Temeraire is the dragon of Captain Will Lawrence, an aerial fighter pilot in the twisted fictional history of the French-British war had it been fought with dragons. Alternate reality. Fantasy realism. Throw-the-box-away thinking. For me, Naomi Novic is an artist with her words and ploys. I'm sure many freak geeks would agree.
Now on to my shelf find: Since I am part Sci-fi geek, I'm always scouring that particular area of the bookstores. Yes, I look for specific idols like Sanderson, Gaiman, Rice, Feist, Stroud or Novic, but I also take time to browse through other authors.
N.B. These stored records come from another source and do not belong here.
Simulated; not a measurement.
{"formula": "Ta2C", "space_group": "P-3m1", "property": "core-level binding energy in X-ray photoemission", "of": {"line": "Ta 4f7/2"}, "method": {"name": "HSE06 without the valence electrons' spin–orbit coupling, with a core electron lifted to the Fermi level on one atom in a supercell of 54 atoms, and the valence electrons relaxed (ΔSCF)", "program": "dft", "known_error": "In our tests without moments, this calculation in HSE06 put 15 measured lines of elements past Ti too low by 0.4 to 2.8 eV, so only differences between one element's crystals should be set against measurements."}, "notes": ["By the DFT code's own estimate, its PAW data for the atom with the hole could move these energies by up to 0.25 eV.", "The energies are the calculation's own, with no measured line to set their scale. In the supercell, the DFT code's search for a lower state of the electrons was off. Satellites, vibrations and surfaces are left out."], "caution": "The crystal's structure or ground state is in some doubt; see the notes after the results.", "values": {"binding_energy_from_the_fermi_level_eV": 22.65, "counted_from": "the Fermi level"}, "structure": {"cell": {"a": 3.11, "c": 4.943}, "sites": [["Ta", "2d", "1/3", "2/3", 0.2534], ["C", "1a", 0, 0, 0]], "relaxed_in": "r²SCAN", "starting_structure": "a measured one from the Crystallography Open Database"}, "ground_state": {"method": "r²SCAN", "program": "dft", "energy_above_hull_meV_per_atom": 0, "magnetic_order": "none"}, "notes_on_the_results": {"notes": ["The same calculation in plain r²SCAN gives 23.23 eV. Part of that difference is the core's own, and alike in all of the element's crystals.", "The remaining notes are on the crystal's structure and ground state.", "Learned potentials relaxed some other structures of this formula and put them higher, and DFT didn't calculate them, so one may still be lower."]}, "run_times": {"this_property": ["HSE06 single point (3 atoms, 864 k-points): 30 s on 16 vCPUs (AMD EPYC).", "HSE06 ΔSCF core-level binding energy from a ground state and a spin-polarised core-hole run (54 atoms, 48 k-points): 28 min on 32 vCPUs (Intel Xeon).", "r²SCAN single point (3 atoms, 864 k-points): 6 s on 4 vCPUs (AMD EPYC).", "r²SCAN ΔSCF core-level binding energy from a ground state and a spin-polarised core-hole run (54 atoms, 48 k-points): 1.8 min on 16 vCPUs (AMD EPYC).", "Together these used 16 vCPU-hours."]}}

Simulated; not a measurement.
{"formula": "BeGeAs2", "space_group": "I-42d", "property": "elastic stiffness", "method": {"name": "r²SCAN, from the stresses under strains of about 1% with the atoms relaxed, at 0 K", "program": "dft", "known_error": "In our tests of r²SCAN on semiconductors and insulators without moments, the bulk modulus was typically 6% from the measured one (167 crystals), and the shear modulus 4%, mostly too high (57)."}, "notes": ["The constants are the independent ones, in Voigt's notation, with x along a and y in the plane of a and b.", "The first three moduli are a polycrystal's, as Hill's means of Reuss's and Voigt's bounds, and they give the sound speeds and the Debye temperature. The hydrostatic bulk modulus is a single crystal's, in the limit of zero pressure. The minimum conductivity is Cahill's estimate of what vibrations alone would carry in the same solid fully disordered, at high temperature, and isn't the crystal's.", "An elastically stable crystal can still have unstable vibrations."], "values": {"bulk_modulus_GPa": 76.9, "shear_modulus_GPa": 58.4, "young_modulus_GPa": 140, "poisson_ratio": 0.2, "elastically_stable": true, "elastic_constants_GPa": {"C11": 134, "C12": 49.1, "C13": 47.1, "C33": 137, "C44": 70.6, "C66": 71.6}, "density_g_per_cm3": 4.86, "hydrostatic_bulk_modulus_GPa": 76.9, "bulk_modulus_bounds_GPa": [76.9, 76.9], "shear_modulus_bounds_GPa": [56.7, 60.0], "universal_anisotropy_index": 0.29, "bulk_over_shear_modulus": 1.32, "young_moduli_along_x_y_z_GPa": [109, 109, 113], "linear_compressibilities_along_x_y_z_per_TPa": [4.35, 4.35, 4.3], "longitudinal_sound_speed_km_per_s": 5.64, "transverse_sound_speed_km_per_s": 3.47, "mean_sound_speed_km_per_s": 3.82, "debye_temperature_K": 421, "minimum_lattice_thermal_conductivity_W_per_m_K": 0.96}, "structure": {"cell": {"a": 5.399, "c": 10.85}, "sites": [["Be", "4a", 0, 0, 0], ["Ge", "4b", 0, 0, 0.5], ["As", "8d", 0.2217, 0.25, 0.125]], "relaxed_in": "r²SCAN", "starting_structure": "a calculated one from the Materials Project"}, "ground_state": {"method": "r²SCAN", "program": "dft", "energy_above_hull_meV_per_atom": 0, "magnetic_order": "none"}, "notes_on_the_results": {"notes": ["The remaining notes are on the crystal's structure and ground state.", "At its size, the gap in r²SCAN is typically 20 to 40% too narrow, by our tests, and can be under half the real one."]}, "run_times": {"this_property": ["r²SCAN relaxation in a fixed cell for the elastic constants, 4 runs (8 atoms, 392 k-points, 4 steps): 15 to 34 s each on 16 vCPUs (AMD EPYC), summing to 1.7 min."]}}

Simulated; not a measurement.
{"formula": "In2VO5", "space_group": "Cmcm", "property": "magnetic ground state among collinear orders", "method": {"name": "r²SCAN+U (U = 1 eV on V)", "program": "dft", "known_error": "On oxides and halides with a U in our tests, it told rightly whether a magnet has a net moment or is an antiferromagnet in 158 of 184, missed measured ordered moments by 0.3 μB on average, and gave an order to 10 of 11 that really have none. Its competing phases and elements may have used one too. Put on one zero, their energies agreed within 0.13 meV per atom in nine of ten, but about one magnetic run in fifty ended in another state."}, "notes": ["The moments are spins alone, and a site's is that within a sphere whose radius is about 0.4 of its atom's shortest bond.", "A label such as O1 counts that element's sites, in the structure's order.", "A U can give moments to a compound with one d electron that really has none, as it does the metal SrVO₃, and VO₂, whose ions really pair."], "caution": "Some of these results are doubtful; see the notes after them.", "structure": {"cell": {"a": 3.791, "b": 10.731, "c": 10.344}, "sites": [["In", "8f", 0, 0.1393, 0.0665], ["V", "4c", 0, 0.8334, 0.25], ["O", "4c", 0, 0.2854, 0.25], ["O", "8f", 0, 0.0492, 0.6211], ["O", "8f", 0, 0.2926, 0.5933]], "relaxed_in": "r²SCAN+U (U = 1 eV on V)", "starting_structure": "a calculated one from the Alexandria database"}, "values": {"magnetic_order": "antiferromagnetic", "kind_of_order_is_decided_in_this_method": true, "net_moment_μB_per_formula_unit": 0.0, "site_moments_μB": {"V": [0.79, -0.79], "O1": [0.06, -0.06]}, "list_of_orders": [{"order": "the ground state's order (spins opposed in none of the V–V pairs at 3.79 Å, all at 5.69 Å and none at 5.79 Å)", "energy_meV_per_magnetic_atom": -0.8}, {"order": "spins opposed in none of the V–V pairs at 3.79 Å, all at 5.69 Å and half at 5.79 Å", "energy_meV_per_magnetic_atom": -0.2}, {"order": "spins opposed in none of the V–V pairs at 3.79 Å, none at 5.69 Å and all at 5.79 Å", "energy_meV_per_magnetic_atom": -0.1}, {"order": "spins opposed in none of the V–V pairs at 3.79 Å, none at 5.69 Å and half at 5.79 Å", "energy_meV_per_magnetic_atom": 0.0}, {"order": "parallel spins", "energy_meV_per_magnetic_atom": 0}, {"order": "spins opposed in all of the V–V pairs at 3.79 Å, half at 5.69 Å and half at 5.79 Å", "energy_meV_per_magnetic_atom": 0.8}]}, "ground_state": {"method": "r²SCAN+U", "program": "dft", "energy_above_hull_meV_per_atom": 92}, "notes_on_the_results": {"notes": ["By their coarse meshes of k-points, the list's energies can be several meV off.", "Another structure of this formula, one from the Materials Project in space group Pna2_1, lies 92 meV per atom below the crystal.", "Spins are parallel out to 3.79 Å, and opposed in all of the V–V pairs at 5.69 Å and in none at 5.79 Å. The spins form alternating (101) layers, 1.8 Å apart. The pairs that O bridges at over 140° are V–O–V at 3.79 Å (150°), all parallel.", "This is the lowest state found from ten collinear starts. The list's distances and energies, per V, are from rougher runs with fewer k-points, on the structure relaxed from parallel spins. With the full k-points, and relaxed only where that promised a gain, this state lies 0.8 meV per V below parallel spins. Relaxing this order promised next to no gain, so its structure is the one to which the parallel start relaxed. The list leaves out further states, from +0.4 up.", "The electrons with a U may settle in several states, and this is the lowest that a search found in this cell."]}}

I know H. G. Wells is in no way just another Sci-fi author (he wrote The Time Machine, The Island Of Doctor Moreau and War Of The Worlds for crying out loud) but this was my honest first time to take real notice of him.
Reading the introduction of Adam Roberts in the reprint copy of H. G. Wells' "The Food Of The Gods" piqued my interest because Roberts noted that this isn't one of Wells well-known works. Often overshadowed by it glorious brothers, now all made into nasty B-movies in my humble opinion, which leads me to hope that Hollywood stays away from this one, The Food Of The Gods is revolves around the fictional plot that scientists have found an element that turns mere men herculean. Like finding the fountain of youth, Wells plays out the go-abouts in the mind of the limited human being as he explores the "possibility" of god-like qualities.
Don't you just love it when the written word challenges boundaries of the thought, in terms of storyline creativity and human capacity.
So, those were my fabulous finds at FBPP today. More will be added to my collection next week, because I had a few put on hold for me: Sanderson's Well Of Ascension & Hero Of Ages, Guillebeau's AONC and Gretchen Rubin's The Happiness Project.
I spend too much on books...
Egads, heaven help me when July 2011 comes around and Hobbes & Landes hold their annual sale. Books, boardgames... they're my version of Samson's hair cut off. Still, that Peanut's song is stuck in my head. "Happiness is... an ever growing collection of books, books, and more books."